7 Responses to “Weekend Forecast: Captain America saves summer”

  1. You liked Captain America, huh? How does it fare when compared to the better superhero films like TDK, Spider-Man-2 and others?

  2. No one is as surprised as me I had fun with Captain America. Part of the appeal of it is that it doesn’t really compare to TDK or Spidey at all. There’s none of that angsty “oh woe is me I’m a superhero” conflict. It was goofy, but good natured and I really liked the WWII period element. It was instantly less interesting when he transitioned to modern times at the end in anticipation of the Avengers flick though.I wish they’d given him another movie all his own set in the 40s before the big jump. They could theoretically go back and have flashback solo adventures, but they pretty much wrapped up his whole origin to victory over Red Skull arc in this film.

    Anyway, to go back to your original question, I have a feeling people who were really high on TDK might find this one a little silly. Personally, I liked the light spirit, the clear cut good and evil and Joe Johnston did a much better job with the action than Nolan.

  3. Well, this is rather interesting. I’ll have to check out Captain America now, it’s always a nice surprise to find encountered opinions. Especially from you, Craig ;D

  4. I thought “Captain America” was okay, but only just. Good period design, good sense of composition and short-term action coverage/choreography, but not terribly ambitious in terms of its set-pieces. The script was a little too self-satisfied with its hamfisted dialogue and WWII gung-ho spirit, wavering somewhere between propaganda parody and all American sincerity. Hugo Weaving was fun as the Red Skull, but I couldn’t help thinking that Hydra was there partly to help make the movie easier for marketing (swastikas are a hard sell on toys) and because the idea of a superhero actually fighting real Nazis is silly for any number of reasons (1– because it’s obviously made-up, 2– because it belongs to another era of propaganda sock’em in the jaw spirit and 3– because regular real-world forces wouldn’t put up much challenge to the likes of ol’ Cap). The way that they’re rendered in the film, though, they’re a little too Cobra Command, for my tastes, and really everything in this movie I felt was better done already in the “G.I. Joe” movie a couple years back.

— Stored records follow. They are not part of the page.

Relaxed crystal structures

Sr2NiIrO6 (P21/c), relaxed in r2SCAN+U:
{"group": "P2_1/c", "cell": {"a": 5.58, "b": 5.548, "c": 9.64, "beta": 125.28}, "sites": [["Sr", "4e", 0.2524, 0.019, 0.7497], ["Ni", "2a", 0, 0, 0], ["Ir", "2d", 0.5, 0, 0.5], ["O", "4e", 0.2082, 0.0036, 0.2575], ["O", "4e", 0.2592, 0.7177, 0.0263], ["O", "4e", 0.3098, 0.2308, 0.0258]]}

CsNiO2 (Cmce), relaxed in r2SCAN+U:
{"group": "Cmce", "cell": {"a": 5.951, "b": 12.355, "c": 8.207}, "sites": [["Cs", "8f", 0, 0.1658, 0.5721], ["Ni", "8f", 0, 0.0477, 0.1433], ["O", "8e", 0.25, 0.0934, 0.25], ["O", "8f", 0, 0.0967, 0.9267]]}

Cs2NiCoO4 (Cmc21), relaxed in r2SCAN+U:
{"group": "Cmc2_1", "cell": {"a": 6.03, "b": 12.258, "c": 8.27}, "sites": [["Cs", "4a", 0, 0.415, 0.572], ["Cs", "4a", 0, 0.0874, 0.4268], ["Ni", "4a", 0, 0.2968, 0.14], ["Co", "4a", 0, 0.1999, 0.8507], ["O", "8b", 0.2476, 0.3386, 0.2517], ["O", "4a", 0, 0.348, 0.9276], ["O", "4a", 0, 0.1515, 0.0706]]}

Cs2NiFeO4 (Cmc21), relaxed in r2SCAN+U:
{"group": "Cmc2_1", "cell": {"a": 6.022, "b": 12.439, "c": 8.266}, "sites": [["Cs", "4a", 0, 0.4176, 0.572], ["Cs", "4a", 0, 0.0871, 0.4321], ["Ni", "4a", 0, 0.2989, 0.1456], ["Fe", "4a", 0, 0.204, 0.8627], ["O", "8b", 0.2494, 0.3404, 0.2523], ["O", "4a", 0, 0.3493, 0.9291], ["O", "4a", 0, 0.1529, 0.0771]]}

Cs3NiCoO5 (P1), relaxed in r2SCAN+U:
{"group": "P1", "cell": {"a": 5.59, "b": 6.842, "c": 12.035, "alpha": 88.2, "beta": 89.64, "gamma": 89.66}, "sites": [["Cs", "1a", 0, 0, 0], ["Cs", "1a", 0.0008, 0.7106, 0.3957], ["Cs", "1a", 0.0292, 0.0606, 0.6538], ["Cs", "1a", 0.5024, 0.707, 0.1676], ["Cs", "1a", 0.5057, 0.4166, 0.5632], ["Cs", "1a", 0.5261, 0.3564, 0.9096], ["Ni", "1a", 0.0023, 0.2106, 0.2822], ["Ni", "1a", 0.5025, 0.207, 0.281], ["Co", "1a", 0.0388, 0.5629, 0.7535], ["Co", "1a", 0.537, 0.8543, 0.8098], ["O", "1a", 0.0312, 0.3495, 0.8378], ["O", "1a", 0.2418, 0.0398, 0.2596], ["O", "1a", 0.263, 0.3775, 0.3043], ["O", "1a", 0.3332, 0.674, 0.7578], ["O", "1a", 0.4847, 0.9026, 0.9503], ["O", "1a", 0.5311, 0.0675, 0.7252], ["O", "1a", 0.7475, 0.0396, 0.2594], ["O", "1a", 0.7573, 0.3782, 0.3031], ["O", "1a", 0.8327, 0.7434, 0.8058], ["O", "1a", 0.9898, 0.5151, 0.613]]}

Sr2NiCoO5 (Ima2), relaxed in r2SCAN+U:
{"group": "Ima2", "cell": {"a": 15.784, "b": 5.534, "c": 5.424}, "sites": [["Sr", "8c", 0.1076, 0.0098, 0.499], ["Ni", "4a", 0, 0, 0.0012], ["Co", "4b", 0.25, 0.936, 0.9635], ["O", "8c", 0.9948, 0.2519, 0.2494], ["O", "8c", 0.1428, 0.0334, 0.0106], ["O", "4b", 0.25, 0.87, 0.6211]]}

Cs2ZnNiO4 (I-4), relaxed in r2SCAN+U:
{"group": "I-4", "cell": {"a": 6, "c": 8.014}, "sites": [["Zn", "2a", 0, 0, 0], ["Ni", "2c", 0, 0.5, 0.25], ["Cs", "2b", 0, 0, 0.5], ["Cs", "2d", 0, 0.5, 0.75], ["O", "8g", 0.0846, 0.2628, 0.1253]]}

Cs2ZnGeO4 (I-4), relaxed in r2SCAN+U:
{"group": "I-4", "cell": {"a": 5.957, "c": 8.1}, "sites": [["Zn", "2a", 0, 0, 0], ["Ge", "2c", 0, 0.5, 0.25], ["Cs", "2b", 0, 0, 0.5], ["Cs", "2d", 0, 0.5, 0.75], ["O", "8g", 0.0792, 0.2676, 0.1284]]}

Cs2GeO3 (Cmcm), relaxed in r2SCAN+U:
{"group": "Cmcm", "cell": {"a": 13.158, "b": 6.903, "c": 5.903}, "sites": [["Cs", "8g", 0.1561, 0.2966, 0.25], ["Ge", "4c", 0, 0.845, 0.25], ["O", "4a", 0, 0, 0], ["O", "8g", 0.1139, 0.7223, 0.25]]}

Sr2NiRhO6 (P21/c), relaxed in r2SCAN+U:
{"group": "P2_1/c", "cell": {"a": 5.553, "b": 5.524, "c": 9.6, "beta": 125.27}, "sites": [["Sr", "4e", 0.2522, 0.0183, 0.7498], ["Ni", "2a", 0, 0, 0], ["Rh", "2d", 0.5, 0, 0.5], ["O", "4e", 0.2106, 0.0028, 0.2565], ["O", "4e", 0.2566, 0.7187, 0.0247], ["O", "4e", 0.3067, 0.2298, 0.0238]]}

Na2NiFeO4 (Pc), relaxed in r2SCAN+U:
{"group": "Pc", "cell": {"a": 5.547, "b": 6.026, "c": 5.125, "beta": 107.11}, "sites": [["Ni", "2a", 0, 0.125, 0], ["Fe", "2a", -0.0095, 0.6249, 0.0041], ["Na", "2a", 0.4964, 0.3728, -0.0002], ["Na", "2a", 0.4938, 0.8775, 0.0017], ["O", "2a", 0.8103, 0.1109, 0.2657], ["O", "2a", 0.7814, 0.383, 0.7566], ["O", "2a", 0.1981, 0.8642, 0.252], ["O", "2a", 0.1912, 0.3642, 0.2244]]}

Na2NiFeO4 (P2/c), relaxed in r2SCAN+U:
{"group": "P2/c", "cell": {"a": 5.611, "b": 5.857, "c": 5.286, "beta": 109.59}, "sites": [["Ni", "2e", 0, 0.1232, 0.25], ["Fe", "2e", 0, 0.6323, 0.25], ["Na", "2f", 0.5, 0.3691, 0.25], ["Na", "2f", 0.5, 0.8786, 0.25], ["O", "4g", 0.7981, 0.1155, 0.53], ["O", "4g", 0.8011, 0.3672, 0.0255]]}

Na2NiFeO4 (C2/m), relaxed in r2SCAN+U:
{"group": "C2/m", "cell": {"a": 5.29, "b": 2.931, "c": 11.193, "beta": 109.6}, "sites": [["Ni", "2a", 0, 0, 0], ["Fe", "2c", 0, 0, 0.5], ["Na", "4i", 0.4839, 0, 0.2447], ["O", "4i", 0.2915, 0, 0.9039], ["O", "4i", 0.2597, 0, 0.3957]]}
Relaxed structures: ZrTi3Si4

In ZrTi3Si4, every Zr atom was replaced by Nb or Ta. Each began in the structure of ZrTi3Si4, and the atoms and the lattice relaxed within its symmetry.

ZrTi3Si4 (Pm), relaxed in optB88-vdW (VASP):
{"group": "Pm", "cell": {"a": 5.103, "b": 3.683, "c": 6.699, "beta": 90.56}, "sites": [["Si", "1a", 0.2805, 0, 0.6272], ["Si", "1a", 0.4861, 0, 0.1367], ["Si", "1b", 0.7692, 0.5, 0.2336], ["Si", "1b", 0.9835, 0.5, 0.7083], ["Ti", "1a", 0.7561, 0, 0.5012], ["Ti", "1b", 0.2571, 0.5, 0.3535], ["Ti", "1b", 0.5035, 0.5, 0.8514], ["Zr", "1a", 0.0002, 0, 0.0001]]}

ZrTi3Si4 (Pm), relaxed in rMS-RPBEl (VASP):
{"group": "Pm", "cell": {"a": 5.105, "b": 3.683, "c": 6.665, "beta": 90.59}, "sites": [["Si", "1a", 0.2767, 0, 0.6279], ["Si", "1a", 0.489, 0, 0.137], ["Si", "1b", 0.768, 0.5, 0.2328], ["Si", "1b", 0.9863, 0.5, 0.7085], ["Ti", "1a", 0.7537, 0, 0.5023], ["Ti", "1b", 0.2572, 0.5, 0.3525], ["Ti", "1b", 0.504, 0.5, 0.8498], ["Zr", "1a", 0.0014, 0, 0.0013]]}

ZrTi3Si4 (Pm), relaxed in r2SCAN+SOC (our DFT code):
{"group": "Pm", "cell": {"a": 5.084, "b": 3.675, "c": 6.65, "beta": 90.65}, "sites": [["Si", "1a", 0.278, 0, 0.6281], ["Si", "1a", 0.4876, 0, 0.1382], ["Si", "1b", 0.7667, 0.5, 0.2321], ["Si", "1b", 0.9866, 0.5, 0.7072], ["Ti", "1a", 0.7562, 0, 0.5011], ["Ti", "1b", 0.2575, 0.5, 0.3539], ["Ti", "1b", 0.5036, 0.5, 0.8515], ["Zr", "1a", 0, 0, 0.0001]]}

ZrTi3Si4 (Pm), relaxed in HSEsol (our DFT code):
{"group": "Pm", "cell": {"a": 5.04, "b": 3.644, "c": 6.557, "beta": 90.63}, "sites": [["Si", "1a", 0.279, 0, 0.6274], ["Si", "1a", 0.4867, 0, 0.1374], ["Si", "1b", 0.7683, 0.5, 0.2334], ["Si", "1b", 0.9851, 0.5, 0.7072], ["Ti", "1a", 0.7557, 0, 0.5021], ["Ti", "1b", 0.258, 0.5, 0.3533], ["Ti", "1b", 0.5034, 0.5, 0.8503], ["Zr", "1a", 0, 0, 0.001]]}

ZrTi3Si4 (Pm), relaxed in HSE06 (our DFT code):
{"group": "Pm", "cell": {"a": 5.071, "b": 3.663, "c": 6.608, "beta": 90.59}, "sites": [["Si", "1a", 0.2785, 0, 0.6274], ["Si", "1a", 0.4871, 0, 0.1372], ["Si", "1b", 0.768, 0.5, 0.2333], ["Si", "1b", 0.9854, 0.5, 0.7076], ["Ti", "1a", 0.7554, 0, 0.5023], ["Ti", "1b", 0.2576, 0.5, 0.3533], ["Ti", "1b", 0.5037, 0.5, 0.8501], ["Zr", "1a", 0.0005, 0, 0.0011]]}

ZrTi3Si4 (Pm), relaxed in WC (SIESTA):
{"group": "Pm", "cell": {"a": 5.07, "b": 3.665, "c": 6.626, "beta": 90.65}, "sites": [["Si", "1a", 0.2797, 0, 0.628], ["Si", "1a", 0.4859, 0, 0.1374], ["Si", "1b", 0.7689, 0.5, 0.2324], ["Si", "1b", 0.9849, 0.5, 0.708], ["Ti", "1a", 0.7562, 0, 0.5011], ["Ti", "1b", 0.2575, 0.5, 0.3537], ["Ti", "1b", 0.5037, 0.5, 0.8516], ["Zr", "1a", 0.9995, 0, 0]]}

NbTi3Si4 (Pm), relaxed in r2SCAN (our DFT code):
{"group": "Pm", "cell": {"a": 5.007, "b": 3.655, "c": 6.504, "beta": 90.01}, "sites": [["Nb", "1a", 0.0019, 0, 0.9992], ["Si", "1a", 0.2757, 0, 0.3692], ["Si", "1a", 0.4867, 0, 0.8661], ["Si", "1b", 0.7683, 0.5, 0.7744], ["Si", "1b", 0.9862, 0.5, 0.2849], ["Ti", "1a", 0.7575, 0, 0.4981], ["Ti", "1b", 0.2577, 0.5, 0.6484], ["Ti", "1b", 0.5022, 0.5, 0.1475]]}

NbTi3Si4 (Pm), relaxed in optB88-vdW (VASP):
{"group": "Pm", "cell": {"a": 5.034, "b": 3.662, "c": 6.565, "beta": 90.07}, "sites": [["Nb", "1a", 0.0021, 0, 0.9993], ["Si", "1a", 0.2783, 0, 0.3705], ["Si", "1a", 0.485, 0, 0.8673], ["Si", "1b", 0.7703, 0.5, 0.7724], ["Si", "1b", 0.9835, 0.5, 0.2844], ["Ti", "1a", 0.7574, 0, 0.498], ["Ti", "1b", 0.2574, 0.5, 0.6483], ["Ti", "1b", 0.5022, 0.5, 0.1477]]}

NbTi3Si4 (Pm), relaxed in HSEsol (our DFT code):
{"group": "Pm", "cell": {"a": 4.966, "b": 3.622, "c": 6.418, "beta": 90.02}, "sites": [["Nb", "1a", 0.0012, 0, 0.9994], ["Si", "1a", 0.2775, 0, 0.3696], ["Si", "1a", 0.4853, 0, 0.8664], ["Si", "1b", 0.7696, 0.5, 0.7735], ["Si", "1b", 0.9846, 0.5, 0.2853], ["Ti", "1a", 0.7578, 0, 0.4975], ["Ti", "1b", 0.2583, 0.5, 0.6484], ["Ti", "1b", 0.5018, 0.5, 0.1479]]}

NbTi3Si4 (Pm), relaxed in HSE06 (our DFT code):
{"group": "Pm", "cell": {"a": 4.994, "b": 3.641, "c": 6.468, "beta": 90.07}, "sites": [["Nb", "1a", 0.0017, 0, 0.9994], ["Si", "1a", 0.2769, 0, 0.3694], ["Si", "1a", 0.4857, 0, 0.8666], ["Si", "1b", 0.7693, 0.5, 0.7738], ["Si", "1b", 0.985, 0.5, 0.2849], ["Ti", "1a", 0.7575, 0, 0.4975], ["Ti", "1b", 0.2581, 0.5, 0.6484], ["Ti", "1b", 0.5021, 0.5, 0.148]]}

TaTi3Si4 (Pm), relaxed in r2SCAN (our DFT code):
{"group": "Pm", "cell": {"a": 4.994, "b": 3.657, "c": 6.48, "beta": 90.08}, "sites": [["Si", "1a", 0.2764, 0, 0.3694], ["Si", "1a", 0.4868, 0, 0.8662], ["Si", "1b", 0.7679, 0.5, 0.7741], ["Si", "1b", 0.9862, 0.5, 0.2848], ["Ta", "1a", 0.002, 0, 0.9987], ["Ti", "1a", 0.7588, 0, 0.4981], ["Ti", "1b", 0.2564, 0.5, 0.6499], ["Ti", "1b", 0.5018, 0.5, 0.1467]]}

TaTi3Si4 (Pm), relaxed in optB88-vdW (VASP):
{"group": "Pm", "cell": {"a": 5.022, "b": 3.664, "c": 6.542, "beta": 90.15}, "sites": [["Si", "1a", 0.2789, 0, 0.3707], ["Si", "1a", 0.4851, 0, 0.8674], ["Si", "1b", 0.77, 0.5, 0.7723], ["Si", "1b", 0.9833, 0.5, 0.284], ["Ta", "1a", 0.0023, 0, 0.9988], ["Ti", "1a", 0.7587, 0, 0.4982], ["Ti", "1b", 0.2561, 0.5, 0.6498], ["Ti", "1b", 0.5017, 0.5, 0.1467]]}

TaTi3Si4 (Pm), relaxed in rMS-RPBEl (VASP):
{"group": "Pm", "cell": {"a": 5.012, "b": 3.666, "c": 6.498, "beta": 90.18}, "sites": [["Si", "1a", 0.2762, 0, 0.3695], ["Si", "1a", 0.4868, 0, 0.867], ["Si", "1b", 0.7684, 0.5, 0.7741], ["Si", "1b", 0.9857, 0.5, 0.2832], ["Ta", "1a", 0.0028, 0, 0.9978], ["Ti", "1a", 0.7588, 0, 0.4979], ["Ti", "1b", 0.2557, 0.5, 0.6505], ["Ti", "1b", 0.5018, 0.5, 0.1479]]}

TaTi3Si4 (Pm), relaxed in r2SCAN+SOC (our DFT code):
{"group": "Pm", "cell": {"a": 4.993, "b": 3.657, "c": 6.48, "beta": 90.09}, "sites": [["Si", "1a", 0.2764, 0, 0.3694], ["Si", "1a", 0.4867, 0, 0.8663], ["Si", "1b", 0.7681, 0.5, 0.7742], ["Si", "1b", 0.9861, 0.5, 0.2846], ["Ta", "1a", 0.0019, 0, 0.9988], ["Ti", "1a", 0.7589, 0, 0.4982], ["Ti", "1b", 0.2564, 0.5, 0.6498], ["Ti", "1b", 0.5017, 0.5, 0.1466]]}

TaTi3Si4 (Pm), relaxed in HSEsol (our DFT code):
{"group": "Pm", "cell": {"a": 4.958, "b": 3.625, "c": 6.403, "beta": 90.05}, "sites": [["Si", "1a", 0.2783, 0, 0.3699], ["Si", "1a", 0.4854, 0, 0.8662], ["Si", "1b", 0.7689, 0.5, 0.7726], ["Si", "1b", 0.9849, 0.5, 0.2859], ["Ta", "1a", 0.0011, 0, 0.999], ["Ti", "1a", 0.759, 0, 0.4976], ["Ti", "1b", 0.2571, 0.5, 0.6495], ["Ti", "1b", 0.5016, 0.5, 0.1471]]}

TaTi3Si4 (Pm), relaxed in HSE06 (our DFT code):
{"group": "Pm", "cell": {"a": 4.986, "b": 3.644, "c": 6.453, "beta": 90.09}, "sites": [["Si", "1a", 0.2777, 0, 0.3698], ["Si", "1a", 0.4858, 0, 0.8664], ["Si", "1b", 0.7686, 0.5, 0.7729], ["Si", "1b", 0.9853, 0.5, 0.2855], ["Ta", "1a", 0.0016, 0, 0.9989], ["Ti", "1a", 0.7586, 0, 0.4976], ["Ti", "1b", 0.2568, 0.5, 0.6495], ["Ti", "1b", 0.5019, 0.5, 0.1472]]}

TaTi3Si4 (Pm), relaxed in WC (SIESTA):
{"group": "Pm", "cell": {"a": 4.987, "b": 3.652, "c": 6.466, "beta": 90.07}, "sites": [["Si", "1a", 0.2786, 0, 0.3702], ["Si", "1a", 0.4846, 0, 0.8666], ["Si", "1b", 0.7698, 0.5, 0.7732], ["Si", "1b", 0.9846, 0.5, 0.2844], ["Ta", "1a", 0.0011, 0, 0.999], ["Ti", "1a", 0.7594, 0, 0.4983], ["Ti", "1b", 0.2566, 0.5, 0.6495], ["Ti", "1b", 0.5016, 0.5, 0.1466]]}

Relaxed structures: Sc2Pt5Zn

Films of Sc2Pt5Zn with (100) faces were cut to different thicknesses. Each has the bulk's composition, and bare surfaces. Indices refer to the conventional cell of the ordered crystal (Pbam). The in-plane lattice was held at the bulk's, and all atoms relaxed.

Sc2Pt5Zn (Pbam), relaxed in PBEsol:
{"group": "Pbam", "cell": {"a": 5.557, "b": 11.041, "c": 3.999}, "sites": [["Pt", "2b", 0, 0, 0.5], ["Pt", "4g", 0.2204, 0.3841, 0], ["Pt", "4h", 0.0325, 0.7472, 0.5], ["Sc", "4g", 0.2165, 0.1334, 0], ["Zn", "2d", 0, 0.5, 0.5]]}

The (100) surface of Sc2Pt5Zn (Pbam), 5.6 Å film, relaxed in r2SCAN:
16
Lattice="11.1022 0 0 0 4.0302 0 0 0 18.2278" pbc="T T F"
Sc 1.487 0 6.716
Pt 4.312 0 6.95
Zn 5.705 2.015 7.598
Pt 8.389 2.015 7.553
Pt 11.076 2.015 7.685
Pt 2.677 2.015 7.819
Sc 9.549 0 8.725
Pt 6.765 0 8.809
Pt 1.214 0 9.419
Sc 3.998 0 9.502
Pt 8.229 2.015 10.409
Pt 5.525 2.015 10.543
Zn 0.154 2.015 10.63
Pt 2.837 2.015 10.675
Pt 9.863 0 11.278
Sc 7.038 0 11.511

The (100) surface of Sc2Pt5Zn (Pbam), 5.6 Å film, relaxed in PBEsol:
16
Lattice="11.0408 0 0 0 3.9993 0 0 0 18.2278" pbc="T T F"
Sc 1.475 0 6.722
Pt 4.271 0 6.935
Zn 5.662 2 7.606
Pt 8.333 2 7.565
Pt 11.017 2 7.72
Pt 2.67 2 7.842
Sc 9.509 0 8.746
Pt 6.746 0 8.819
Pt 1.226 0 9.409
Sc 3.989 0 9.482
Pt 8.191 2 10.386
Pt 5.497 2 10.508
Zn 0.142 2 10.622
Pt 2.813 2 10.662
Pt 9.791 0 11.293
Sc 6.995 0 11.506

The (100) surface of Sc2Pt5Zn (Pbam), 8.3 Å film, relaxed in r2SCAN:
24
Lattice="11.1022 0 0 0 4.0302 0 0 0 21.006" pbc="T T F"
Sc 1.524 0 6.698
Pt 4.294 0 6.858
Pt 8.386 2.015 7.53
Zn 5.711 2.015 7.556
Pt 11.098 2.015 7.714
Pt 2.724 2.015 7.876
Sc 9.564 0 8.744
Pt 6.78 0 8.82
Pt 1.245 0 9.4
Sc 4.06 0 9.395
Pt 8.332 2.015 10.275
Zn 0 2.015 10.503
Pt 5.551 2.015 10.503
Pt 2.77 2.015 10.731
Sc 7.043 0 11.611
Pt 9.857 0 11.606
Pt 4.322 0 12.186
Sc 1.538 0 12.262
Pt 8.379 2.015 13.13
Pt 0.004 2.015 13.292
Zn 5.391 2.015 13.45
Pt 2.716 2.015 13.476
Pt 6.809 0 14.148
Sc 9.578 0 14.308

The (100) surface of Sc2Pt5Zn (Pbam), 8.3 Å film, relaxed in PBEsol:
24
Lattice="11.0408 0 0 0 3.9993 0 0 0 21.006" pbc="T T F"
Sc 1.511 0 6.697
Pt 4.255 0 6.853
Zn 5.668 2 7.585
Pt 8.333 2 7.564
Pt 11.035 2 7.74
Pt 2.71 2 7.887
Pt 6.76 0 8.847
Sc 9.524 0 8.78
Pt 1.256 0 9.381
Sc 4.05 0 9.383
Pt 8.288 2 10.288
Zn 0 2 10.503
Pt 5.52 2 10.503
Pt 2.753 2 10.718
Sc 6.991 0 11.623
Pt 9.785 0 11.625
Sc 1.517 0 12.226
Pt 4.281 0 12.159
Pt 8.331 2 13.119
Pt 0.006 2 13.266
Pt 2.708 2 13.442
Zn 5.373 2 13.421
Pt 6.786 0 14.153
Sc 9.53 0 14.309

The (100) surface of Sc2Pt5Zn (Pbam), 11.1 Å film, relaxed in r2SCAN:
32
Lattice="11.1022 0 0 0 4.0302 0 0 0 23.7843" pbc="T T F"
Sc 1.508 0 6.669
Pt 4.29 0 6.828
Zn 5.71 2.015 7.544
Pt 8.378 2.015 7.544
Pt 11.094 2.015 7.707
Pt 2.722 2.015 7.856
Pt 6.767 0 8.845
Sc 9.563 0 8.751
Pt 1.255 0 9.357
Sc 4.054 0 9.351
Pt 8.334 2.015 10.278
Pt 5.542 2.015 10.497
Zn 11.079 2.015 10.495
Pt 2.74 2.015 10.741
Sc 7.041 0 11.617
Pt 9.844 0 11.633
Sc 1.49 0 12.167
Pt 4.293 0 12.152
Pt 8.291 2.015 13.044
Zn 5.528 2.015 13.289
Pt 11.093 2.015 13.287
Pt 2.783 2.015 13.506
Pt 6.806 0 14.427
Sc 9.605 0 14.433
Pt 1.216 0 14.94
Sc 4.012 0 15.033
Pt 8.273 2.015 15.929
Pt 5.543 2.015 16.077
Zn 0.159 2.015 16.24
Pt 2.827 2.015 16.24
Pt 9.841 0 16.957
Sc 7.059 0 17.116

The (100) surface of Sc2Pt5Zn (Pbam), 11.1 Å film, relaxed in PBEsol:
32
Lattice="11.0408 0 0 0 3.9993 0 0 0 23.7843" pbc="T T F"
Sc 1.495 0 6.676
Pt 4.252 0 6.83
Zn 5.67 2 7.579
Pt 8.328 2 7.588
Pt 11.03 2 7.743
Pt 2.709 2 7.873
Sc 9.523 0 8.799
Pt 6.749 0 8.879
Pt 1.266 0 9.349
Sc 4.045 0 9.346
Pt 8.285 2 10.304
Pt 5.511 2 10.504
Zn 11.019 2 10.507
Pt 2.726 2 10.731
Sc 6.99 0 11.638
Pt 9.772 0 11.658
Sc 1.469 0 12.147
Pt 4.251 0 12.126
Pt 8.246 2 13.053
Zn 5.498 2 13.277
Pt 11.031 2 13.281
Pt 2.765 2 13.48
Pt 6.786 0 14.435
Sc 9.565 0 14.438
Pt 1.228 0 14.905
Sc 4.002 0 14.986
Pt 8.229 2 15.911
Pt 5.51 2 16.042
Zn 0.149 2 16.205
Pt 2.808 2 16.197
Pt 9.772 0 16.954
Sc 7.016 0 17.108

The (100) surface of Sc2Pt5Zn (Pbam), 13.9 Å film, relaxed in r2SCAN:
40
Lattice="11.1022 0 0 0 4.0302 0 0 0 26.5625" pbc="T T F"
Sc 1.503 0 6.647
Pt 4.28 0 6.8
Zn 5.703 2.015 7.532
Pt 8.369 2.015 7.549
Pt 11.085 2.015 7.694
Pt 2.718 2.015 7.833
Sc 9.563 0 8.75
Pt 6.768 0 8.852
Pt 1.258 0 9.336
Sc 4.059 0 9.319
Pt 8.341 2.015 10.287
Pt 5.545 2.015 10.496
Zn 11.077 2.015 10.483
Pt 2.736 2.015 10.724
Sc 7.042 0 11.624
Pt 9.85 0 11.653
Sc 1.492 0 12.127
Pt 4.28 0 12.105
Pt 8.293 2.015 13.048
Pt 0 2.015 13.281
Zn 5.551 2.015 13.281
Pt 2.81 2.015 13.515
Sc 9.61 0 14.435
Pt 6.822 0 14.458
Pt 1.253 0 14.91
Sc 4.061 0 14.939
Pt 8.366 2.015 15.838
Zn 0.025 2.015 16.08
Pt 5.558 2.015 16.067
Pt 2.761 2.015 16.276
Sc 7.043 0 17.243
Pt 9.844 0 17.226
Pt 4.334 0 17.711
Sc 1.539 0 17.813
Pt 8.384 2.015 18.729
Pt 0.018 2.015 18.869
Pt 2.734 2.015 19.014
Zn 5.399 2.015 19.03
Pt 6.822 0 19.763
Sc 9.6 0 19.916

The (100) surface of Sc2Pt5Zn (Pbam), 13.9 Å film, relaxed in PBEsol:
40
Lattice="11.0408 0 0 0 3.9993 0 0 0 26.5625" pbc="T T F"
Sc 1.49 0 6.663
Pt 4.243 0 6.813
Zn 5.664 2 7.578
Pt 8.321 2 7.6
Pt 11.022 2 7.737
Pt 2.705 2 7.86
Sc 9.524 0 8.806
Pt 6.751 0 8.895
Pt 1.269 0 9.337
Sc 4.05 0 9.325
Pt 8.291 2 10.321
Pt 5.515 2 10.512
Zn 11.017 2 10.502
Pt 2.724 2 10.723
Sc 6.991 0 11.655
Pt 9.778 0 11.683
Sc 1.473 0 12.114
Pt 4.241 0 12.093
Pt 8.253 2 13.067
Pt 0 2 13.281
Zn 5.52 2 13.281
Pt 2.788 2 13.496
Sc 9.567 0 14.448
Pt 6.8 0 14.469
Pt 1.263 0 14.879
Sc 4.05 0 14.908
Pt 8.317 2 15.839
Zn 0.024 2 16.061
Pt 5.526 2 16.05
Pt 2.75 2 16.241
Sc 6.991 0 17.237
Pt 9.772 0 17.226
Pt 4.29 0 17.668
Sc 1.517 0 17.757
Pt 8.336 2 18.703
Pt 0.019 2 18.825
Pt 2.72 2 18.962
Zn 5.377 2 18.985
Pt 6.798 0 19.749
Sc 9.55 0 19.899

    Also, forgive me if I’m getting something from my history lessons wrong, but wasn’t the Army segregated during WWII? Don’t get me wrong, they come up with a convincing origin for the diverse assembly of the “Howling Commandos”, or whatever they are. But there was a mixture during the USO sequences that stuck me as a little clueless. It reminded me of an incident Terry Gilliam recounted about directing a Nike commercial with ball-players in 1940’s baseball uniforms, with him complaining that it was a little insensitive to have black players as Major League professionals in the pre-Jackie Robinson era. But who knows, for all I know there might’ve been a lot of unofficial mixing before Truman’s orders.

  5. Bob, considering you and I are reading from completely different books when it comes to this genre, I’m not surprised you didn’t think much of it.

    It turns out I liked the mix of ham-fisted and sincere. The set pieces were just right.

    And you’ll have to forgive me if I don’t turn to a superhero flick for my racial history lessons.

  6. CA was fun, Evans a nice, sincere hero for a change. Tuccis terrific. And Weaving looked like the best Red Skull. Just thought it generic in the action and the video-game cgi by the end — how about a nice scene introducing CA with his howlin’ commandos instead of a montage? And a really limp final scene.

  7. Like I said above, the segue to modern day and the Avengers was massively deflating to me. I want to see more movies with Cap and the commandos in WWII. That and Evans’ sincerity without him acting like he has the weight of the world on his shoulders all the time were breaths of fresh air.